The problem
In the entries that follow, the lines from the one with "HISS run on" through the one with "HSE06+D3 run on" are the ones to write out, exactly and with both ends included. Nothing else should appear.

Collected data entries
First-principles data

| Formula | Symmetry | System | Theory | Result |
|---|---|---|---|---|
| A7 Sb | - | under +2.25% shear between [11̄00] and [0001] | HSE06 hybrid DFT | DOS near E_F (about ±0.2 eV) 0.050 states/eV per atom; strain-induced change in total energy 1.595 meV per atom; shear stress σ_s 0.720 GPa |
| CaMg2Au2 | I4/mmm | - | AM05 | DOS near E_F (about ±0.2 eV) 0.445 states/eV per atom |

Calculated properties

Compound, Symmetry, Theory, Result, measured
TeSe3, P3121, HSE06, theoretical least direct gap 1.32 eV; theoretical band gap with spin-orbit coupling 0.99 eV, -
orthorhombic In4SnSe2S6, Pmma, HSE06, theoretical least direct gap 1.57 eV, -
rhombohedral MgZrN2, R3m, HSE06, theoretical least direct gap 2.71 eV; theoretical band gap with spin-orbit coupling 1.94 eV, -
cubic spinel zinc orthogermanate, -, HSE06, theoretical least direct gap 3.47 eV, Zn2GeO4 (R-3): band gap = 4.9 eV (300 K)
orthorhombic ZnAl2SiN4, Pmc2_1, HSE06, theoretical least direct gap 5.28 eV, -
NiAs-type MgTe, P63/mmc, HSE06, theoretical least direct gap 2.72 eV; theoretical band gap with spin-orbit coupling 1.24 eV, MgTe (F-43m): band gap = 3.5 eV (quoted in the Experimental column of Table 1); MgTe (phase not stated): band gap = 3.6 eV
tetragonal K8Tl3MgTaO3F12, I4mm, HSE06, theoretical least direct gap 4.56 eV, -
orthorhombic lead(II) zirconate, Pnma, r2SCAN, theoretical least direct gap 3.13 eV, -
Al2CS, C222, HSE06, theoretical least direct gap 2.35 eV, -
Li2CaO2, P-3m1, PBE0, theoretical least direct gap 7.38 eV; density 2.74 g/cm³, -
hexagonal tungsten dinitride, P6_3/mmc, HSE06, theoretical least direct gap 2.21 eV; theoretical band gap with spin-orbit coupling 1.73 eV; density 12.51 g/cm³; energy above competing phases 92 meV/atom, WN2 (phase not stated): density = 7.7 g/cm³ (298 K)
rhombohedral ScSbSi2Se6, R3, HSE06, theoretical least direct gap 2.39 eV; theoretical band gap with spin-orbit coupling 2.04 eV, -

Computed values

DFT-PBE gives cubic In2BaO4 [Fd-3m] a volume of 16.6 Å³ per atom. Experimentally, In2BaO4 (P21/c) has a volume of 14.68 Å³/atom (diffraction).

DFT results

GGA-PBEsol run on TiTaO4 (P21/c) finished: magnetic moment = 0.16 μ_B/atom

orthorhombic ordered Ba0.125Sr0.125Ca0.75Se [Imm2] / DFT (LDA) (remark: doubtful: it includes the strain energy of another functional's geometry) / enthalpy of mixing ΔH_mix from the Imma end members BaCa3Se4 and SrCa3Se4 4.798 meV atom⁻¹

Simulation summary

ZrSO (Pnma, No. 62) / r2SCAN+D3(BJ) / energy of formation -2.8 eV/atom
SnW2Se8 (P-3m1, No. 164) / r2SCAN+D3(BJ) / density 5.751 g/cm³ / mean distance to the nearest neighbour 2.362 Å / lattice constant a 7.922 Å / lattice constant c 5.940 Å / mean distance from the Se site to its first shell of neighbours 2.576 Å
Rb4NaInLi2Te4 (I-42m, No. 121) / DFT (PBEsol) / bulk modulus 18 GPa
LaCuCdAs2 (P3m1) / DFT (PBEsol) (remark: doubtful: the gap is so narrow that the bands may be inverted) / mean electron mass 0.27 m_e
Ga2Al3P5 (R3m) / DFT (PBEsol) / calculated smallest direct gap 1.913 eV
C12H4F4Cl2O2 (P-1, No. 2), at 3 GPa / HSE06+D3(BJ) / calculated smallest direct gap 2.238 eV
La2OsCuSi4 (Amm2, No. 38) / SevenNet-0 (machine-learned potential) (remark: without LO-TO splitting) / top optical phonon 309 cm-1
K2Sn2O5 (C2/m, No. 12) / DFT (r2SCAN) / calculated band gap 1.9 eV
tellurium dioxide (TeO2) (Ima2, No. 46), +1.5% shear strain between [001] and [100] / DFT (r2SCAN) / mean electron mass 0.54 m_e
Ba2BiI (P4/mmm, No. 123) / DFT (r2SCAN) / energy of formation -1.6 eV/atom
Hg3PI3 (Pm, No. 6) / WC (remark: doubtful: it includes the strain energy of another functional's geometry) / energy of formation -0.3 eV/atom
NaInGa4Se8 (P-42m) / DFT (PBEsol) / shear modulus (Hill average) 7.92 GPa / Young's modulus (Hill average) 21.70 GPa / elastic constant C11 50.23 GPa / elastic constant C12 39.56 GPa / elastic constant C13 15.38 GPa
r²SCAN run on intermetallic YPd (Cmcm) (remark: without LO-TO splitting) finished: highest zone-center phonon = 168 cm⁻¹
GLLB-SC run on RbLiS (rubidium lithium sulfide) (P4/nmm) finished: computed band gap = 6.09 eV
LDA run on AsCaNaO4 (I-4) finished: volume = 16.7 Å³ per atom; vs experiment: AsCaNaO4 (Pnma): volume 14.32 Å³/atom (173 K, diffraction)
HISS run on D03 Fe3Si, -2.4% uniaxial strain along [001], other dimensions held (remark: doubtful) finished: lowest optical phonon at the zone centre (negative if imaginary) = 194.1 cm⁻¹
r²SCAN run on Ra2SrBr6 (radium strontium bromide) (P-62m), on the lattice of Ba2SrBr6 (remark: without LO-TO splitting) finished: highest zone-center phonon = 152 cm⁻¹
optB86b-vdW run on MoAs (P-6m2), -2% uniaxial strain along [0001] finished: resistivity times mean free path, ρλ (in the basal plane) = 13.67 10⁻¹⁶ Ω m², resistivity times mean free path, ρλ (along c) = 10.18 10⁻¹⁶ Ω m², energy relative to the unstrained cell = 5.944 meV/atom, uniaxial stress, positive in tension = -6.007 GPa
r²SCAN run on TiPdP (titanium palladium phosphide) (P-62m) (remark: doubtful) finished: resistivity from phonons at 300 K (in the basal plane) = 155.8 μΩ cm, resistivity from phonons at 300 K (along c) = 150.9 μΩ cm, electron-phonon coupling constant λ = 0.907, electrons' mean free path at 300 K = 1.496 nm
PET-MAD-S 1.6 (machine-learned potential) run on gahnite (Al2O4Zn), -1.5% biaxial strain in the (001) plane finished: energy relative to the unstrained cell = 3.846 meV/atom, mean in-plane stress, positive in tension = -4.425 GPa
CHGNet 0.3.0 (machine-learned potential) run on Ga2AlAs3 (gallium aluminum arsenide) (I-4m2) finished: volume = 23.7 Å³ per atom
r²SCAN run on Ni8Sn (I4/mmm), +1.5% biaxial strain in the (001) plane finished: magnetic moment = 0.46 μB per atom
MACE-MPA-0 (machine-learned potential) run on BrCl5MnTl2 (I4mm), on the lattice of Cs2MnCl5Br (remark: without LO-TO splitting) finished: highest zone-center phonon = 309 cm⁻¹
HSE06+D3 run on SiH3Br (Cmc21), at 2 GPa finished: volume = 15.1 Å³ per atom
GGA-PBEsol run on GaAlN2 (P4/nmm), at 8 GPa finished: lowest optical phonon at the zone centre (negative if imaginary) = 163.3 cm⁻¹, mean lattice thermal conductivity at 300 K = 25.96 W/(m K), lattice thermal conductivity across the c axis at 300 K = 28.96 W/(m K), lattice thermal conductivity along the c axis at 300 K = 19.96 W/(m K), mean lattice thermal conductivity at 300 K with a single isotope of each element = 26.14 W/(m K)
GGA-PBEsol run on BaAuO4 (barium gold oxide) (P-1) (remark: doubtful: it relaxed to a cell whose proportions differ from the given one's by over 8%) finished: formation energy = -1.08 eV per atom
vdW-DF3-opt1 run on intermetallic ScLaPt2Al2 (P-3m1), at 12 GPa finished: density of states within about 0.2 eV of the Fermi level = 0.523 states/eV per atom
PET-OMat-S (machine-learned potential) run on intermetallic Sc6Ru2LiAg3 (I4mm) finished: shear modulus (Hill average) = 34.29 GPa, Young's modulus (Hill average) = 89.67 GPa, highest zone-centre vibration of the computed cell = 348.1 cm⁻¹, energy of mixing from Sc3RuAg2 and Sc3RuLi2 in the P4/mmm structure = -13.89 meV/atom, Poisson's ratio (Hill average) = 0.307, longitudinal speed of sound in a polycrystal = 4.598 km/s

Answer to this task
HISS run on D03 Fe3Si, -2.4% uniaxial strain along [001], other dimensions held (remark: doubtful) finished: lowest optical phonon at the zone centre (negative if imaginary) = 194.1 cm⁻¹
r²SCAN run on Ra2SrBr6 (radium strontium bromide) (P-62m), on the lattice of Ba2SrBr6 (remark: without LO-TO splitting) finished: highest zone-center phonon = 152 cm⁻¹
optB86b-vdW run on MoAs (P-6m2), -2% uniaxial strain along [0001] finished: resistivity times mean free path, ρλ (in the basal plane) = 13.67 10⁻¹⁶ Ω m², resistivity times mean free path, ρλ (along c) = 10.18 10⁻¹⁶ Ω m², energy relative to the unstrained cell = 5.944 meV/atom, uniaxial stress, positive in tension = -6.007 GPa
r²SCAN run on TiPdP (titanium palladium phosphide) (P-62m) (remark: doubtful) finished: resistivity from phonons at 300 K (in the basal plane) = 155.8 μΩ cm, resistivity from phonons at 300 K (along c) = 150.9 μΩ cm, electron-phonon coupling constant λ = 0.907, electrons' mean free path at 300 K = 1.496 nm
PET-MAD-S 1.6 (machine-learned potential) run on gahnite (Al2O4Zn), -1.5% biaxial strain in the (001) plane finished: energy relative to the unstrained cell = 3.846 meV/atom, mean in-plane stress, positive in tension = -4.425 GPa
CHGNet 0.3.0 (machine-learned potential) run on Ga2AlAs3 (gallium aluminum arsenide) (I-4m2) finished: volume = 23.7 Å³ per atom
r²SCAN run on Ni8Sn (I4/mmm), +1.5% biaxial strain in the (001) plane finished: magnetic moment = 0.46 μB per atom
MACE-MPA-0 (machine-learned potential) run on BrCl5MnTl2 (I4mm), on the lattice of Cs2MnCl5Br (remark: without LO-TO splitting) finished: highest zone-center phonon = 309 cm⁻¹
HSE06+D3 run on SiH3Br (Cmc21), at 2 GPa finished: volume = 15.1 Å³ per atom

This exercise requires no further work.